Gemalto, the company targeted by the hack, makes 2 billion Sim cards per year for 450 networks in most large countries around the world. Users would have no idea that their phone calls and data had been intercepted, and the breach appears to have been in effect for years.

The NSA and GCHQ broke into Gemalto to find the encryption keys for Sim cards, the small cards put in phones to allow them to access cellular networks. That gave them full access to communications, according to a GCHQ document leaked by Edward Snowden and reported by The Intercept.

The keys allow the intelligence agencies to listen in on communications without getting approval from either telecom companies or the governments of the people that they are listening in on.

(ITN)

They also leave no trace on the phone, or on the network of the network provider, that communications have been monitored.
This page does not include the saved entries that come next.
Simulation summary

compound & symmetry & system & theory & remark & electron affinity (EA) [eV] \\
\hline
Sc2AlN3 & - & (10-10) film, about 8 Å thick ({211} on the underlying cubic axes), with Ga for the outermost Sc & r2SCAN+rVV10 & - & 5.21 \\
ZrSnS4 & P2/m, #10 & 2D form, layer count 1 & optB86b-vdW & - & 6.40 \\
InGaNAs (11-20) & P3m1, #156 & 5.6 Å slab & PBEsol & - & 4.68 \\
α-PtO2 & P-3m1, #164 & 2D form, 5L & WC & - & 5.83 \\
Pb2SeTe (11-20) & R-3m, #166 & 8.9 Å slab & PBEsol & - & 3.88 \\
KLiAu2S2 (010) & Amm2, #38 & 8.8 Å slab & HSE06@PBE & doubtful: the cells may differ in a second way, such as a distortion that only some of them made, so their differences needn't come from the stated change & 2.41 \\
AgInTe2 & R3m & (11-20) surface, 4.7 Å film & PBEsol & - & 3.88 \\
ilmenite-type ZnGeO3 (11-20) & R-3, #148 & 7.5 Å slab & r2SCAN & - & 4.88 \\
Task: estimate the MACE-MPA-0 (machine-learned potential) result for the Hf3RuZn2(110) surface (#123) (slab thickness = 9.1 Å).
Answer: surface energy σ 1.66 J/m²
Computed values

GGA-PBE gives CoCuAl (I4mm) a mean magnitude of the group velocity on the Fermi surface of 4.040 10⁵ m/s. SCAN gives Ta<sub>2</sub>ZnSi (Pmmm) a calculated bandgap of 0.00 eV. GGA-PBEsol predicts that NaAgCl<sub>2</sub> (P4/mmm) (+0.8% biaxial strain in the (110) plane) has a V/N of 21.0 Å3/atom. SevenNet-0 (machine-learned potential) gives LuKTe<sub>2</sub> (I4/mcm) (remark: without LO-TO splitting) a top zone-centre optical mode of 154 cm-1. GGA-PBEsol predicts that Co3Ir2Si10 (C2/m) has a mean density of states in a window of roughly ±0.4 eV centred on E<sub>F</sub> of 0.338 states/eV per atom. GGA-PBE gives AuGaSeTe (P3m1) (at 2 GPa) a mean density of states in a window of roughly ±0.2 eV centred on E<sub>F</sub> of 0.210 states/eV per atom and a mean magnitude of the group velocity on the Fermi surface of 2.871 10⁵ m/s. GGA-PBE gives Zr2Ti4NbN7 (R-3m) (+1.5% biaxial strain in the (0001) plane) a calculated bandgap of 0.00 eV. MACE-MPA-0 (machine-learned potential) gives HfAu<sub>2</sub> (I4/mmm) a lowest optical phonon frequency at Γ (imaginary shown as negative) of 96.15 cm-1. GGA-PBEsol predicts that TaSiC<sub>2</sub> (P3m1) (-1.2% biaxial strain in the (0001) plane) has a lattice strain perpendicular to the (0001) planes of 0.665 %. PET-OMat-S (machine-learned potential) gives TaWMo (P3m1) a V/N of 17.2 Å3/atom. r²SCAN predicts that Co<sub>2</sub>Au<sub>2</sub>In<sub>3</sub>Al<sub>3</sub> (Pm) (+2.4% biaxial strain in the (001) plane, other dimensions held) (remark: doubtful) has a mean density of states in a window of roughly ±0.2 eV centred on E<sub>F</sub> of 0.335 states/eV per atom. WC predicts that Zn<sub>3</sub>S<sub>2</sub>Se (Cm) (-2.4% uniaxial strain along [100], other dimensions held) has a calculated bandgap of 1.73 eV. r²SCAN gives K<sub>3</sub>LaI<sub>6</sub> (Fm-3m) (on the lattice of K3LaBr6) (remark: doubtful) a hole effective mass (harmonic mean over directions) of 1.016 m₀. r²SCAN predicts that RuWCN (P-6m2) (at 6 GPa) has a calculated bandgap of 0.00 eV. r²SCAN predicts that HfZrTiSiO<sub>8</sub> (P2) (-1% biaxial strain in the (100) plane) has a longest O bond length in the first coordination shell of 2.359 Å and a lattice strain perpendicular to the (100) planes of 1.145 %. Experimentally, MnI2 (P-3m1) has a density of 5 g/cm³ (given as specific gravity). rev-vdW-DF2 gives MnI<sub>2</sub> (manganese(II) iodide) (C2/m) a length of lattice vector a of 7.114 Å, a unit cell dimension b of 4.083 Å, a lattice parameter c of 6.745 Å, a density of 5.233 g/cc, an average nearest-neighbor distance of 2.876 Å and an interaxial angle β in the conventional cell of 90.19 °.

DFT results

compound; space group; method; remark; mean Fermi velocity [10⁵ m/s]
MoSiC2; P3m1; r2SCAN; -; 3.829
cubic LaPb3; Pm-3m, No. 221; PBEsol; doubtful; 5.219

Calculated properties

Q: What does r2SCAN+rVV10 give for tetragonal HgTl4I2Br4 in P4/mnc, No. 128?
A: The cell volume per atom is 32.9 Å^3/atom.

First-principles data

Within r2SCAN, IrAu15Al32 (Im-3m) is found to have a heat of formation of -0.5 eV atom⁻¹.
The (100) surface plane of CuPd(HCO3)(NO3)3 (P21) was studied in r²SCAN+rVV10, where its E_ads of H2O (this calculation's functional) equals -0.64 eV.
Within r²SCAN+rVV10, LaY2O4 (R-3m) is found to have a bulk modulus K of 148 GPa.
CuAlS2 (Pna21) was studied in r²SCAN+rVV10, where its atomic volume equals 18 Å3/atom. In the lab, CuAlS2 (I-42d) shows a volume of 18.57 Å³/atom (diffraction).
Rh3Al2S (I4/mmm) was studied in r2SCAN, where its atomic volume equals 15 Å3/atom.
NaHf5S8 (P2/m) was studied in r2SCAN, where its total magnetic moment per atom equals 0.0 Bohr magnetons per atom.
Mg17OsS18 (Pmmm) was studied in r²SCAN+rVV10, where its modulus of rigidity equals 57 GPa and its elastic modulus equals 140 GPa.
Within r2SCAN, Sc4V6C9 (P2/m) is found to have an atomic volume of 11 Å3/atom.
Within the study of a defect (r²SCAN, against HSE06's band edges), nitrogen at the oxygen position in magnesium aluminium oxide (R3m) is found to have a ΔHf of the defect at EF = E_VBM + Eg/2 in its most favorable growth limit of 1.12 eV.
NaTi5O10 (P2/m) was studied in r2SCAN, where its atomic volume equals 12 Å3/atom.
Bi3Ga5O12 (P2) was studied in HSE06, where its theoretical bandgap equals 3.0 eV.
Within r2SCAN, KTa8C8 (I4/mmm) is found to have a total magnetic moment per atom of 0.0 Bohr magnetons per atom.
Li2Ge3Te2O13 (P-3) was studied in the study of doping limits (r²SCAN, against HSE06's band edges), where its p-type doping limit above the VBM equals 2.26 eV and its n-type pinning energy below the CBM equals 0.75 eV.
Within r2SCAN, the (101) surface of CaAu5Al (I-4m2) is found to have a specific surface energy of 1.0 J/m².
The (-111) surface plane of Cu11Au7Si2 (P1) was studied in r2SCAN, where its specific surface energy equals 1.2 J/m².
Within PBEsol, LaY5W4Sb2O24 (P2) is found to have a total magnetic moment per atom of 0.0 Bohr magnetons per atom.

Computed values

With r2SCAN meta-GGA, we obtain for a neutral C interstitial in MgLa2Au3Ga4 (P-4m2) (30-atom cell) a DOS near EF (about ±0.4 eV) of 0.411 states/eV per atom.
With GGA-PBEsol, we obtain for neutral V_{Mo} (site 2 of 2) in TiMoSiC3 (P3m1) (periodic cell with 48 atoms) a DOS near EF (about ±0.4 eV) of 0.278 states/eV per atom.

DFT results

1. ScSbSe₂Te, isolated sheet: HSEsol calculated bandgap energy 1.6 eV
2. IrVO₄ in #109: DFT (r2SCAN) net spin moment 0.3 μB/atom
3. GaAuSeTe, isolated sheet: CHGNet 0.3.0 (machine-learned potential) average in-plane Young's modulus of the sheet 18.13 N/m
4. SnGe₃ in #186: DFT (r2SCAN) min. optical phonon freq. at Γ (imag. as negative) 41.50 cm^-1
5. NbRuSr₂O₆ in #12: DFT-PBE density of states N(E) averaged over approximately EF ± 0.2 eV 0.315 states/eV per atom, spin polarization P close to the Fermi level -82.25 %, highest spin magnetic moment among all atomic sites 0.796 μB
6. GaB₇N₈ in #44: MACE-MPA-0 (machine-learned potential) (remark: doubtful: it includes the strain energy of another functional's geometry) ΔHf -0.9 eV per atom
7. Al4NbC4 in P-3m1: rev-vdW-DF2 (remark: doubtful: it includes the strain energy of another functional's geometry) ΔHf -0.2 eV per atom
8. Al₃In₃P₄As₂ in #8, +0.8% biaxial strain parallel to (010): DFT-PBEsol lattice constant a 15.15 Å, unit-cell edge length b 4.033 Å, c 9.737 Å, density 4.056 g/cm^3, mean nearest-neighbor separation 2.436 Å, distance from phosphorus to the closest atom in its first coordination shell 2.370 Å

Computed values

Compound	Symmetry	Case	Method	Remark	Formation energy [eV]
Zr3GeO8	No. 121	neutral V_Zr center (4-fold site), 24-atom cell, from the pure elements	AM05	doubtful: it includes the strain energy of another functional's geometry	16.71
InGa2AlO6	No. 146	neutral Li_i center, 40-atom cell, from the pure elements	SevenNet-0 (machine-learned potential)	-	-0.60
Li2NiW2O8	No. 2	neutral V_W center, 26-atom cell, from the pure elements	MS2	doubtful: it includes the strain energy of another functional's geometry	13.51
InGa2AlSb4	No. 1	neutral Ga_Al center, 32-atom cell, from the pure elements	DFT (r2SCAN)	-	0.06
Al2TaNbN4O2	P1	neutral N vacancy (site 1 of 4), 30-atom cell, from the pure elements	DFT (r2SCAN)	doubtful: it includes the strain energy of another functional's geometry	4.53
NbSiC2	No. 186	neutral Si_Nb center, 32-atom cell, from the pure elements	BLYP	doubtful: it includes the strain energy of another functional's geometry	-0.14
Ti2TaRu3	P4/mmm	neutral Ta-on-Ti antisite, 24-atom cell, from the pure elements	PET-MAD-S 1.6 (machine-learned potential)	-	0.99
Hf4ZrCN4	No. 8	neutral V_N center (site 1 of 4), 30-atom cell, from the pure elements	PET-OMat-S (machine-learned potential)	-	3.42
TiVZn6	No. 123	neutral Vac_Zn center (next to 2 Ti, 2 V and 8 Zn), 32-atom cell, from the pure elements	DFT-PBE	doubtful	1.70
InGaAl2N4	No. 6	neutral V_Al center (site 2 of 2), 32-atom cell, from the pure elements	LAK	doubtful: it includes the strain energy of another functional's geometry	8.74
Y3Sc2GaN6	No. 156	neutral Sc_Y center (site 3 of 3), 36-atom cell, from the pure elements	DFT-PBE	doubtful: it includes the strain energy of another functional's geometry	-0.56
Zr2CS MAX phase	P63/mmc	neutral S interstitial, 32-atom cell, from the pure elements	DFT-PBE	-	5.06
ordered Ta0.5Nb0.5C	No. 187	neutral V_Ta center, 36-atom cell, from the pure elements	DFT-PBE	doubtful: it includes the strain energy of another functional's geometry	4.07
ordered Mg0.5Zn0.5O	No. 65	neutral V_O center (site 2 of 2), 32-atom cell, from the pure elements	DFT-PBE	doubtful: it includes the strain energy of another functional's geometry	4.77
Ge5Si	No. 8	neutral V_Ge center (next to 3 Ge and 1 Si), 30-atom cell, Si-rich	optB88-vdW	doubtful: it includes the strain energy of another functional's geometry	2.41
PbSnTe2	No. 166	neutral Sn_Pb center, 28-atom cell, from the pure elements	DFT (LDA)	doubtful	0.27
ordered Ga0.625Al0.375As	No. 156	neutral As_Ga center (site 2 of 5), 48-atom cell, from the pure elements	DFT-PBEsol	doubtful: it includes the strain energy of another functional's geometry	1.92
Nb4C3N	No. 42	neutral V_C center (site 1 of 2), 24-atom cell, from the pure elements	SevenNet-0 (machine-learned potential)	-	0.63
Sn2GeSiO8	Cmmm	neutral O vacancy (next to 1 Ge, 1 Si and 1 Sn), 24-atom cell, from the pure elements	DFT-PBEsol	-	3.74
TeSe2	No. 96	neutral Se_Te center, 24-atom cell, Se-rich	DFT (r2SCAN)	doubtful: it includes the strain energy of another functional's geometry	0.89
NaSnSb	No. 186	neutral Sn_Na center, 24-atom cell, from the pure elements	DFT (r2SCAN)	-	1.88
Sn2GeSi3N8	No. 6	neutral Ge_Sn center (site 1 of 2), 28-atom cell, from the pure elements	DFT-PBE	doubtful: it includes the strain energy of another functional's geometry	-1.82
ordered TaAs0.5P0.5	No. 44	neutral P_As center, 36-atom cell, from the pure elements	DFT-PBE	doubtful: it includes the strain energy of another functional's geometry	-1.01
Ga2AlP2As	No. 156	neutral P_As center, 24-atom cell, from the pure elements	DFT (LDA)	-	-0.32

First-principles data

Formula & Space group & System & Functional & Remark & Result \\
\hline
Pb6SnS7 & R-3 & Cl substituting for S (next to 6 Pb), 1 in 28 & hybrid DFT (HSE06) & - & theoretical energy gap between occupied and unoccupied states 0.000 eV \\
Cs2Cd2OSe2 & C2/m & P substituting for Se, 1 in 8 & LC-ωPBE & - & theoretical energy gap between occupied and unoccupied states 5.835 eV; net magnetic moment of the simulation cell (spin only) 1 μ_B; maximum spin magnetic moment on a single atom 0.511 μ_B \\
stannite Cu2CdGeSe4 & I-42m & S substituting for Se, 1 in 16 & BEEF-vdW & - & theoretical energy gap between occupied and unoccupied states 0.000 eV \\
In$_4$Al$_2$P$_3$As$_3$ & Pmm2 & point defect Sn$_{P}$ (site 2 of 3), 1 in 6 & DFT-PBEsol & - & theoretical energy gap between occupied and unoccupied states 0.000 eV \\
Hg7STe6 & I-4m2 & neutral Hg vacancy (site 1 of 4), 28-atom cell & DFT (r2SCAN) & doubtful: the moment doesn't fit the electron count, so bands are partly filled on this k-mesh & theoretical energy gap between occupied and unoccupied states 0.000 eV \\
Sc$_2$ZnVO$_6$ & P1 & point defect v$_{O}^{×}$ (site 5 of 6), 30-atom cell & HISS & - & theoretical energy gap between occupied and unoccupied states 2.833 eV; net magnetic moment of the simulation cell (spin only) 5 μ_B; maximum spin magnetic moment on a single atom 1.610 μ_B \\
In$_4$Ga$_3$Sb$_7$ & I$\bar{4}$m2 & - & SCAN+rVV10 & - & theoretical energy gap between occupied and unoccupied states 0.000 eV \\
SnGeSeTe & Cm & Sb substituting for Se, 1 in 9 & hybrid DFT (HSE06) & - & theoretical energy gap between occupied and unoccupied states 0.000 eV \\
RuCd2C6N6 & P-31m & Se substituting for N, 1 in 18 & GW (G0W0 from r2SCAN) & - & theoretical energy gap between occupied and unoccupied states 1.934 eV \\
beta-silicon nitride & - & point defect Pt$_{Si}$, 1 in 18 & HISS & - & theoretical energy gap between occupied and unoccupied states 2.252 eV \\
Zn2VO4 & Imma & Al substituting for Zn (6-fold site), 1 in 8 & hybrid DFT (HSE06) & - & theoretical energy gap between occupied and unoccupied states 0.000 eV; net magnetic moment of the simulation cell (spin only) 5 μ_B; maximum spin magnetic moment on a single atom 1.064 μ_B \\
Au$_4$Hf$_2$ZrSn$_4$ & I$\bar{4}$2m & point defect Au$_{i}^{×}$, 33-atom cell & hybrid DFT (HSE06) & - & theoretical energy gap between occupied and unoccupied states 0.000 eV \\
Cd$_2$SSe & P$\bar{1}$ & - & vdW-DF3-opt2 & - & theoretical energy gap between occupied and unoccupied states 0.021 eV \\
Ag$_3$VTe$_4$ & Pmn2$_1$ & point defect Br$_{Te}$ (site 3 of 3), 1 in 16 & DFT (r2SCAN) & - & theoretical energy gap between occupied and unoccupied states 0.000 eV \\
In7GaTe2Se6 & Pm & - & PBEsol+D3(BJ) & - & theoretical energy gap between occupied and unoccupied states 0.199 eV \\
Ga$_6$Al$_2$AsSb$_7$ & P3m1 & point defect Ga$_{Al}^{×}$ (site 1 of 2), 48-atom cell & SG4 & - & theoretical energy gap between occupied and unoccupied states 0.000 eV \\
Simulation summary

v2-sregTM run on VZrCN (R-3m) finished: DOS within ~0.4 eV of EF = 0.486 states/eV per atom
DFT (PBEsol) run on ordered Na0.5Li0.5VSe1.5S0.5 (C2/m) finished: vt (polycrystal) = 3.135 km s⁻¹, elastic-constant Debye temperature TD = 403.5 K
HSE06 hybrid DFT run on Ti4CoBi2(101) surface (I4/mcm), 4.4 Å thin film (remark: doubtful) finished: calculated direct band gap = 0.335 eV
r2SCAN meta-GGA run on Co2NiCu (R3m) (remark: doubtful: it includes the strain energy of another functional's geometry) finished: ΔEf = 0.04 eV/atom
r2SCAN meta-GGA run on ordered KAuSe0.25S1.75 (Imm2) finished: volume per atom = 25.2 Å³ per atom
HSE06 hybrid DFT run on Ca2NbN3(001) surface (C2/c), 10.5 Å thin film finished: calculated direct band gap = 2.623 eV
PBEsol+DMFT run on chromium antimony trisulfide (CrSbS3) (Pnma), P_S center (next to 2 Cr and 1 Sb), site fraction 1/24 finished: largest lasting magnetic moment of any d shell in the paramagnetic regime = 3.103 μB, highest instantaneous on-site magnetic moment of the d electrons = 3.316 μB
PET-OMAD-S (machine-learned potential) run on Au4Ag7Sb (C2/m) finished: compression modulus = 118 GPa
N12 run on ordered Mg0.5Zn0.5TiPd2 (R-3m), neutral V_Mg center, 32-site supercell, all Δμ = 0 relative to the elemental phases (remark: doubtful: it includes the strain energy of another functional's geometry) finished: formation energy = 2.25 eV
HISS run on Cd2SnS2Se (P3m1), (11-20) surface, 7.9 Å film finished: calculated direct band gap = 1.542 eV
DFT (PBEsol) run on Fe3CoPtNi(110) surface (P4mm), 5.6 Å thin film finished: surface energy per unit area = 2.53 J m-2
r2SCAN meta-GGA run on V4Cr5(110) surface (I4/mmm), 6.1 Å thin film finished: average nearest-neighbor distance = 2.430 Å, film thickness measured between the outermost atomic centers = 3.974 Å, shortest interatomic distance = 2.401 Å
HSE06 hybrid DFT run on In2SnS5 (P1) finished: unit-cell parameter a = 6.390 Å, lattice parameter b = 6.548 Å, c lattice constant = 6.865 Å
SCAN+rVV10 run on Ca3SnSe4(110) surface (P4/mmm), 14.7 Å thin film finished: electron affinity = 3.09 eV
r2SCAN meta-GGA run on Ti4CoRu5Ir2Al4 (I4mm), two dopants in close proximity finished: DOS within ~0.4 eV of EF = 0.249 states/eV per atom, pair interaction energy (negative = attractive) = 0.217 eV
BEEF-vdW run on La2PTe (R3m) (remark: doubtful: it includes the strain energy of another functional's geometry) finished: ΔEf = -1.61 eV/atom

{"compound": "HfZrSiGeTe8", "system": "isolated sheet", "method": "GGA-PBEsol", "electron affinity [eV]": 3.91}
{"compound": "rhombohedral Mg2ZrSiO6", "space_group": "R3", "system": "on the lattice of Mg2TiSiO6", "method": "r2SCAN+rVV10", "remark": "doubtful", "hole mass (harmonic mean over directions) [m_e]": 2.412}
{"compound": "orthorhombic TiVSi4", "space_group": "Amm2", "system": "+1.2% biaxial strain in the (010) plane", "method": "GGA-PBEsol", "calculated band gap [eV]": 0.00}
{"compound": "tetragonal Mg2ZrTiO6", "space_group": "P4/mmm", "system": "at 5 GPa", "method": "GGA-PBE", "lowest optical phonon at the zone centre (negative if imaginary) [cm⁻¹]": -314.7}
{"compound": "monoclinic W2Se3S", "space_group": "Cm", "method": "PBE+D3(BJ)", "remark": "doubtful", "electron effective mass [electron masses]": 0.49}
{"compound": "alpha-CsPbI3", "method": "GGA-PBE", "bulk modulus [GPa]": 15, "experiment": "CsPbI3 (Pnma): bulk modulus = 14 GPa (powder, synchrotron XRD in a diamond anvil cell)"}
{"compound": "PtBi2", "space_group": "P-3m1", "system": "started as C2/m", "method": "GGA-PBE", "volume [Å³ per atom]": 28.0, "experiment": "PtBi2 (Pa-3): volume = 25.08 Å³/atom (diffraction)"}
{"compound": "TaCu", "space_group": "P4/nmm", "method": "EAM (force field)", "remark": "doubtful: it relaxed to a cell whose proportions differ from the given one's by over 8%", "elastic constant C44 [GPa]": 70.45, "Poisson's ratio (Hill average)": 0.376}
{"compound": "cubic Re3MoO12", "space_group": "Im-3m", "method": "MACE-MPA-0 (machine-learned potential)", "remark": "without LO-TO splitting", "highest zone-center phonon [cm⁻¹]": 849}
{"compound": "trigonal ScInAl2O6", "space_group": "P-3m1", "system": "+2% uniaxial strain along [11-20]", "method": "GGA-PBEsol", "volume [Å³ per atom]": 10.7}
{"compound": "CdZnTe2", "space_group": "P-4m2", "method": "GGA-PBEsol", "volume [Å³ per atom]": 30.9}
{"compound": "hexagonal Mg4As2S", "space_group": "P-6m2", "method": "GW (G0W0 from PBE)", "calculated band gap [eV]": 1.30}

## Mn2Ga2Si [P-3m1]
r2SCAN+rVV10 results
N(E) within ~0.2 eV of EF: 0.455 states/eV per atom
electron spin polarization in an energy window around EF: -38.10 %
largest local magnetic moment (spin contribution): 2.543 Bohr magnetons

## AgZn4 [I4/mmm], (001) surface, 9.6 Å film
r²SCAN results
remark: doubtful
N(E) within ~0.2 eV of EF: 0.404 states/eV per atom

## PtPd5 [C2/m], (010) surface, 4.1 Å thick film
optB86b-vdW results
N(E) within ~0.2 eV of EF: 2.812 states/eV per atom

## FeRhPdZn [F-43m], (110) surface, 4.2 Å thick film
r2SCAN+rVV10 results
N(E) within ~0.2 eV of EF: 0.521 states/eV per atom
electron spin polarization in an energy window around EF: -42.54 %
largest local magnetic moment (spin contribution): 3.499 Bohr magnetons

## ScPd6Ga2 [C2/m], (010) surface, 6.7 Å thick film
r²SCAN results
N(E) within ~0.2 eV of EF: 0.404 states/eV per atom

## Ti3Ta2Ru4Co [P4mm], (110) surface, 4.3 Å thick film
LDA results
N(E) within ~0.2 eV of EF: 0.834 states/eV per atom

## Hf2TaSi2 [P4/mbm], (100) surface, 10.2 Å thick film
HSE results
N(E) within ~0.2 eV of EF: 0.500 states/eV per atom

## Sc2Ru3In [Cmmm]
MS-B86bl results
N(E) within ~0.2 eV of EF: 0.931 states/eV per atom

Computed values

PBEsol run on ordered ZnAs1.25P0.75 [P1, No. 1] finished: mean electron effective mass = 0.53 m_e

First-principles data

* gas-phase dissociative electron attachment e⁻ + Li(MeCp) → Li⁻ + MeCp: r2SCAN-D4//ωB97X-D3(BJ) (remark: not checked against measurements) thermochemical threshold Eth(0 K) 2.84 eV
* the gas-phase dissociative electron attachment e⁻ + CHFBr2 → CHFBr + Br⁻: B2GP-PLYP-D3(BJ)//ωB97X-D3(BJ) (remark: not checked against measurements) thermochemical threshold Eth(0 K) -0.55 eV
Q: What does PBEsol give for NiSbO4 (space group No. 109)?
A: The magnetic moment per atom is 0.17 μB/atom.

Q: What does r²SCAN+rVV10 give for AgCoCl3 (space group No. 36) (remark: not the ground state)?
A: The magnetic moment per atom is 0.60 μB/atom.

Q: What does PBEsol give for the (110) surface of MoMn2Ga (space group Fm-3m) (6.2 Å film)?
A: The magnetic moment per atom is 0.74 μB/atom.

Q: What does PBEsol give for the Ti2NiAl3(10-10) surface (space group No. 194) (8.8 Å slab)?
A: The magnetic moment per atom is 0.18 μB/atom.

Q: What does HSE06 give for the (11-20) surface of MoZnInF6 (space group P312) (11.0 Å film)?
A: The magnetic moment per atom is 0.33 μB/atom.

Task: estimate the HSE06 result for KNaSmTaO5 (space group No. 129).
Answer: magnetic moment per atom 0.56 μB/atom

Task: estimate the PBEsol result for Fe3Ga2 (space group R-3m).
Answer: magnetic moment per atom 1.08 μB/atom

Q: What does r2SCAN give for the double perovskite Sr2InReO6(010) surface (11.5 Å slab) (remark: doubtful: two programs disagree under PBEsol)?
A: The magnetic moment per atom is 0.20 μB/atom.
Calculations on the reaction [C4H9O3P]H* + MoF6 → [C4H9O3P]MoF5* + HF at a full inhibitor layer of butylphosphonic acid (bound by BuPO3H2 + OH* → PC4H10O3* + H2O; 5.4 per nm²) on amorphous Al2O3 with 7.2 OH per nm² (1.11 nm² cell) with r2SCAN+rVV10 (remark: one patch of a glass that a learned potential made; the reference layer relaxed to a lower form; the slab has a lower form) yield a reacting H-F distance at the transition state of 1.12 Å, a reacting Mo-O distance at the transition state of 2.07 Å, a reacting O-H distance at the transition state of 1.25 Å and a reacting Mo-F distance at the transition state of 2.16 Å.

Q: What does rev-vdW-DF2 give for N2H4(a) → 2 NH2(a) over Ru(0001) (remark: not checked against measurements)?
A: The energy of reaction with all species adsorbed separately is -1.65 eV.

Q: What does r²SCAN+rVV10//rev-vdW-DF2 give for N2H4* dissociation to 2 NH2* on Mo(110) pre-covered with 6.2 Br atoms/nm² (lateral cell area: 1.12 nm²) (remark: not checked against measurements)?
A: The energy of reaction with all species adsorbed separately is -2.67 eV.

First-principles data

Within r2SCAN, LaRhGa3 (Cmcm) is found to have an energy width ΔE of the hyperbolic window of 0.00 eV and a mean imaginary dielectric constant ε₂ due to interband transitions at wavelengths of 800 to 2500 nm of 37.
the tantalum niobium carbide TaNb2C3 (C2/m, monoclinic) was studied in r2SCAN, where its energy width ΔE of the hyperbolic window equals 0.00 eV and its mean imaginary dielectric constant ε₂ due to interband transitions at wavelengths of 800 to 2500 nm equals 18.
Within r2SCAN+rVV10, intermetallic CuBi (Pmma, orthorhombic) is found to have an energy width ΔE of the hyperbolic window of 0.00 eV and a mean imaginary dielectric constant ε₂ due to interband transitions at wavelengths of 800 to 2500 nm of 31.
Within r2SCAN, intermetallic Ti9GaAl2 (P4/mmm, tetragonal) is found to have an energy width ΔE of the hyperbolic window of 0.00 eV and a mean imaginary dielectric constant ε₂ due to interband transitions at wavelengths of 800 to 2500 nm of 50.
intermetallic Sr2PtCuGa4 (Amm2, orthorhombic) was studied in r2SCAN, where its energy width ΔE of the hyperbolic window equals 0.00 eV and its mean imaginary dielectric constant ε₂ due to interband transitions at wavelengths of 800 to 2500 nm equals 34.
Y8Se3S4 (C2/m, monoclinic) was studied in r2SCAN, where its energy width ΔE of the hyperbolic window equals 0.00 eV and its mean imaginary dielectric constant ε₂ due to interband transitions at wavelengths of 800 to 2500 nm equals 35.
Within r2SCAN+rVV10, BaCaPdAl (R3m) is found to have an energy width ΔE of the hyperbolic window of 0.00 eV and a mean imaginary dielectric constant ε₂ due to interband transitions at wavelengths of 800 to 2500 nm of 32.
Within r2SCAN, intermetallic La2PdZn4Al3 (P-4m2, tetragonal) is found to have an energy width ΔE of the hyperbolic window of 0.00 eV and a mean imaginary dielectric constant ε₂ due to interband transitions at wavelengths of 800 to 2500 nm of 39.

Gemalto’s executive vice president told The Intercept that the company was unaware of the breach but was now working to stem its effects.

“I’m disturbed, quite concerned that this has happened,” Paul Beverly said. “The most important thing for me is to understand exactly how this was done, so we can take every measure to ensure that it doesn’t happen again, and also to make sure that there’s no impact on the telecom operators that we have served in a very trusted manner for many years.”

Privacy and security experts said the breach was akin to stealing the master key for a block of flats, The Intercept said. “Once you have the keys, decrypting traffic is trivial,” Christopher Soghoian from the American Civil Liberties Union told the site.

The encryption used by Sim cards has long been criticised as being built on 1970s standards that are easy to break into — in 2013, analysts showed that it was possible to break into one of the cards just by sending a text.